- **Document section**
──────────────────────────────
OS X Mavericks, failing specs and libxml

24 Oct 2013

After an OS X upgrade from 10.8 to 10.9, I noticed some previously-passing Capybara specs were failing. The failing specs all shared a similar structure:

  it 'should show some text in the 2nd tr' do
     visit some_path
     page.should have_selector('tr:nth-child(2)', text: 'some text')
  end

Notice nth-child pseudo-selector; this seemed likely to be involved as other specs using have_selector with plain class selectors continued to pass.
──────────────────────────────
- **Description of the task**
According to the text on OS X Mavericks and failing specs, which pseudo-selector seemed likely to be involved in the failures?

- **Provided data**
──────────────────────────────
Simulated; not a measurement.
{"material": "amorphous Si₉₀B₁₀ oxide", "nominal_atomic_percent": {"B": 3.39, "O": 66.1, "Si": 30.51}, "how_its_cells_were_made": "The learned potential PET-MAD-S 1.6 cooled 6 melts of about 100 atoms (starting temperature 4300 to 4500 K) at 120 K/ps, with its pressure corrected to DFT's, to 45% of their starting temperature, and then to 300 K in a few ps. VASP, in r²SCAN+rVV10 without spin, then relaxed each glass's atoms and volume at 0 K. Springs kept the hot anions from pairing. So fast a quench leaves more disorder than a real glass has, and the composition may really crystallise or unmix.", "cell": "Number 5 of 6. One cell's values scatter about the glass's.", "atoms_in_the_cell": {"B": 4, "O": 68, "Si": 31}, "structure": {"method": "A learned potential's quench, last relaxed in r²SCAN+rVV10 by our DFT code.", "cubic_cell_side_angstrom": 11.623, "positions_angstrom": {"B": [[6.38, 6.85, 4.4], [8.95, 9.45, 10.23], [7.29, 8.42, 8.61], [4.62, 4.06, 7.72]], "O": [[7.01, 3.5, 11.28], [0.77, 7.61, 9.48], [7.29, 5.72, 1.08], [5.02, 8.49, 10.94], [10.94, 11.51, 5.19], [1.24, 10.38, 2.16], [5.77, 3.53, 7.2], [0.93, 10.07, 9.12], [0.67, 0.81, 0.62], [10.53, 2.03, 7.98], [9.27, 1.15, 10.09], [0.22, 9.49, 6.62], [7.76, 8.92, 9.78], [9.3, 3.65, 9.65], [5.44, 5.53, 10.91], [1.55, 7.83, 1.61], [1.55, 5.53, 8.09], [9.71, 5.99, 5.08], [9.36, 9.49, 5.65], [10.29, 11.17, 7.77], [2.99, 0.79, 1.92], [0.29, 9.29, 11.54], [10.85, 4.18, 6.56], [0.61, 1.08, 3.19], [11.18, 4.03, 4.0], [2.87, 1.58, 11.06], [8.94, 10.45, 11.19], [8.01, 5.77, 10.17], [0.48, 1.11, 9.71], [0.96, 3.28, 11.34], [5.54, 10.73, 7.97], [1.98, 11.38, 4.87], [9.17, 5.08, 2.71], [5.04, 7.1, 4.58], [10.74, 5.71, 9.53], [1.08, 0.27, 7.4], [6.3, 1.04, 6.35], [2.84, 9.75, 0.25], [5.26, 1.88, 0.89], [7.12, 3.38, 2.24], [1.35, 5.22, 1.54], [3.15, 8.96, 4.5], [2.82, 5.1, 10.98], [6.01, 7.94, 8.5], [2.74, 9.91, 6.93], [7.9, 2.18, 8.02], [0.69, 2.14, 5.52], [1.56, 4.64, 5.58], [3.52, 9.1, 9.24], [8.05, 8.39, 7.48], [6.87, 10.11, 5.8], [11.49, 6.5, 3.19], [4.51, 11.18, 10.44], [2.84, 6.89, 6.1], [7.76, 1.16, 0.65], [2.6, 6.54, 3.54], [6.76, 5.74, 3.66], [3.13, 3.35, 1.29], [11.1, 6.75, 7.2], [3.94, 6.56, 9.14], [5.39, 1.54, 8.78], [8.88, 5.46, 7.68], [3.76, 4.61, 6.85], [4.35, 4.0, 9.06], [6.99, 11.59, 10.02], [7.35, 7.67, 4.97], [10.12, 8.95, 9.73], [4.51, 11.03, 5.44]], "Si": [[2.04, 4.24, 0.48], [3.64, 1.86, 0.87], [6.36, 2.09, 7.59], [5.57, 0.03, 9.32], [8.23, 0.28, 10.98], [3.92, 9.7, 10.72], [0.66, 0.7, 4.76], [2.4, 5.45, 6.7], [0.27, 3.68, 5.42], [7.88, 8.86, 5.94], [1.31, 10.26, 7.55], [1.4, 0.37, 1.99], [0.26, 6.38, 8.59], [3.07, 10.31, 5.39], [1.22, 1.69, 11.01], [10.52, 10.4, 6.3], [4.11, 5.25, 10.05], [0.1, 8.98, 9.98], [9.22, 5.19, 9.26], [6.79, 2.47, 0.9], [11.4, 0.72, 8.28], [3.44, 7.36, 4.66], [7.57, 4.97, 2.48], [10.09, 5.62, 6.6], [4.69, 7.95, 9.4], [6.96, 5.13, 11.24], [9.22, 2.25, 8.91], [5.79, 11.13, 6.39], [1.35, 6.51, 2.51], [10.39, 5.42, 3.71], [1.48, 9.29, 1.0]]}}, "density": {"method": "The volume that VASP's r²SCAN+rVV10 gave after the learned potential's quench.", "known_error": "It was 4% from the measured density (root mean square) in 45 oxide glasses and dense films.", "g_per_cm3": 2.12}, "thermal_conductivity": {"method": "Calculated by the harmonic theory of Allen and Feldman, in r²SCAN+rVV10 without spin, by our plane-wave PAW DFT code. That relaxed the cell's atoms again at its volume, to 0.003 eV/Å, and found its force constants by perturbation theory, at 500 eV and Γ. They were interpolated to 4×4×4 wavevectors, with the long-ranged forces of the Born charges. A mode's diffusivity sums its couplings to the others by the heat flux, and we gave that sum's delta function a Gaussian's standard deviation of 1.5 meV, which is four spacings of the lower half of the modes. The modes have Bose–Einstein statistics, and the structure is frozen at every temperature. Anharmonicity, the long free paths of sound waves, any electrons' heat and a film's interfaces are left out.", "known_error": "It usually reads low, and it failed its check on films. For about 55 bulk oxide glasses at room temperature, it gave a median 0.8 of the measured value, and 0.65 to 1.1 for eight in ten. About a quarter of those were measured as diffusivities, which we multiplied by our own heat capacities. For 19 oxide and nitride films the median was 0.8 too, but that range was 0.5 to 1.6, and it predicted the changes between one laboratory's films no better than assuming none. In–Zn and In–Ga–Zn oxides read 0.45 to 0.75, and no oxide of Hf or Zr could be checked. Other temperatures are nearly unchecked, and the cold values can be much lower still, as Si₃N₄'s was at 100 K.", "at_300_k_w_per_m_k": 0.868, "along_x_y_and_z_at_300_k_w_per_m_k": [0.974, 0.904, 0.724], "by_temperature_w_per_m_k": {"100 K": 0.448, "150 K": 0.61, "200 K": 0.723, "250 K": 0.805, "300 K": 0.868, "400 K": 0.954, "500 K": 1.01, "600 K": 1.04}}, "dielectric_response": {"method": "Perturbation theory in r²SCAN+rVV10 by our DFT code, on a shifted 2×2×2 mesh, with the ions' part from the harmonic modes at Γ. One soft mode can dominate that part in a cell.", "known_error": "These weren't themselves checked against measurements. In 356 oxide cells both constants were a median 2% above those of a method in VASP, whose static constant erred by about 25% against measured oxides. That one was 1.6 to 1.8 times too high for five of nine films with much La or Zr, and only 0.4 to 0.6 of the four highest measured constants, those of Nb₂O₅, SrTa₂O₆, LaLuO₃ and a bismuth borate.", "electronic_dielectric_constant": 2.09, "static_dielectric_constant": 3.58, "mean_born_charges_e": {"B": 2.3, "O": -1.57, "Si": 3.15}}, "run_times": ["r²SCAN+rVV10 relaxation, perturbation theory with a field and Allen–Feldman sums in our DFT code (103 atoms): 558 s on 16 vCPUs (AMD EPYC)."]}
──────────────────────────────
- **Task output**
The nth-child pseudo-selector.